Charon
The secrets of Pluto’s largest moon
Nobody knew it was there until 1978. For almost 50 years after Pluto’s discovery in 1930, the dwarf planet had no known companions out there on the edge of the Solar System. Today, of course, in the wake of the New Horizons mission and a myriad of discoveries since the first inklings of the Kuiper Belt came in 1992, we know it positively teems out there. Charon is one of a system of five moons, and Pluto is the largest member of a huge collection of objects orbiting beyond Neptune. The ongoing hunt for a large planet in the extreme reaches of the Solar System has so far come to nothing, and this is the domain of the small, with Pluto’s reclassification as a dwarf planet just the first in a whole raft of triumphantly tiny accolades.

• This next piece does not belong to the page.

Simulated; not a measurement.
{"formula": "Gd3OsO7", "space_group": "Amm2", "property": "Bader charges", "method": {"name": "r²SCAN, with Bader's analysis of the density", "program": "our DFT code", "known_error": "In our tests on over 100 crystals, our DFT code's and VASP's mean charges of an element differed by 0.01 e in the median, and by about 0.3 e at most, in perchlorates, where our DFT code's match a calculation with all the electrons."}, "notes": ["Sites are numbered by element in the order of the structure's list, and are given only where an element's atoms differ by 0.05 e or more.", "A Bader charge is not an oxidation state: in a salt it's usually smaller, and in an alloy it also counts how the atoms share the space.", "Our own script averages the atoms' charges, and gives any maximum of the density on a bond between two like atoms of a non-metal or metalloid to those atoms.", "The values leave out spin–orbit coupling.", "The remaining notes are on the crystal's structure and ground state.", "With spin–orbit coupling a gap in r²SCAN is usually too narrow, so it needn't be nearer the real one than the gap without.", "The magnetic orders were compared without spin–orbit coupling, which is strong on Os, and can change which is lowest.", "r²SCAN can choose the wrong magnetic order, or give one to a crystal that really has none."], "caution": "The crystal's structure or ground state is in some doubt; see the notes after the results.", "structure": {"cell": {"a": 7.419, "b": 10.627, "c": 7.418}, "sites": [["Gd", "4c", 0.2484, 0, 0], ["Gd", "4d", 0, 0.2243, 0.3165], ["Gd", "4e", 0.5, 0.2307, 0.7282], ["Os", "4c", 0.251, 0, 0.525], ["O", "2a", 0, 0, 0.4508], ["O", "2b", 0.5, 0, 0.6043], ["O", "4d", 0, 0.1337, 0.0443], ["O", "4e", 0.5, 0.132, 0.9978], ["O", "8f", 0.2148, 0.126, 0.718], ["O", "8f", 0.2869, 0.1283, 0.3416]], "relaxed_in": "r²SCAN", "starting_structure": "a calculated one from the Materials Project"}, "values": {"mean_charges_e": {"Gd": 2.17, "Os": 2.36, "O": -1.27}, "charges_of_unlike_sites_e": {"O1": -1.14, "O2": -1.14, "O3": -1.4, "O4": -1.4, "O5": -1.25, "O6": -1.22}, "mean_basin_volumes_Å3": {"Gd": 14.4, "Os": 10.7, "O": 13.2}}, "ground_state": {"method": "r²SCAN", "program": "our DFT code", "energy_above_hull_meV_per_atom": 0, "magnetic_order": "ferrimagnetic", "kind_of_order_is_decided_in_this_method": false}, "notes_on_the_results": {"notes": ["The remaining notes are on the crystal's structure and ground state.", "The crystal's relaxation began in space group Cmcm with 22 atoms in the primitive cell, and didn't keep that symmetry.", "The magnetic order is undecided, since the lowest states are too close to rank with confidence.", "Without a U, the gap in r²SCAN of a compound with moments on an open d shell can be several times too narrow."]}, "run_times": {"this_property": ["Our DFT code, r²SCAN single point with Bader charges (22 atoms, 144 k-points, spin-polarised): 3.2 min on 16 vCPUs (AMD EPYC)."]}}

Pluto’s largest moon, however, has some remarkable features of its own, despite only having a diameter of 1,212 kilometres (753 miles) – about 10.5 per cent that of Earth’s. One-eighth the mass of its co-orbitee Pluto, and half the diameter, it’s tidally locked to the larger body, but large enough that the two orbit a centre of mass between them. The International Astronomical Union’s general assembly considered a proposal in 2006 to reclassify the pair as a double planet, but despite it being spherical, it wasn’t clear Charon was in hydrostatic equilibrium, a state in which the force of gravity is balanced by outward pressure from the body. This state is necessary to give it dwarf planet status.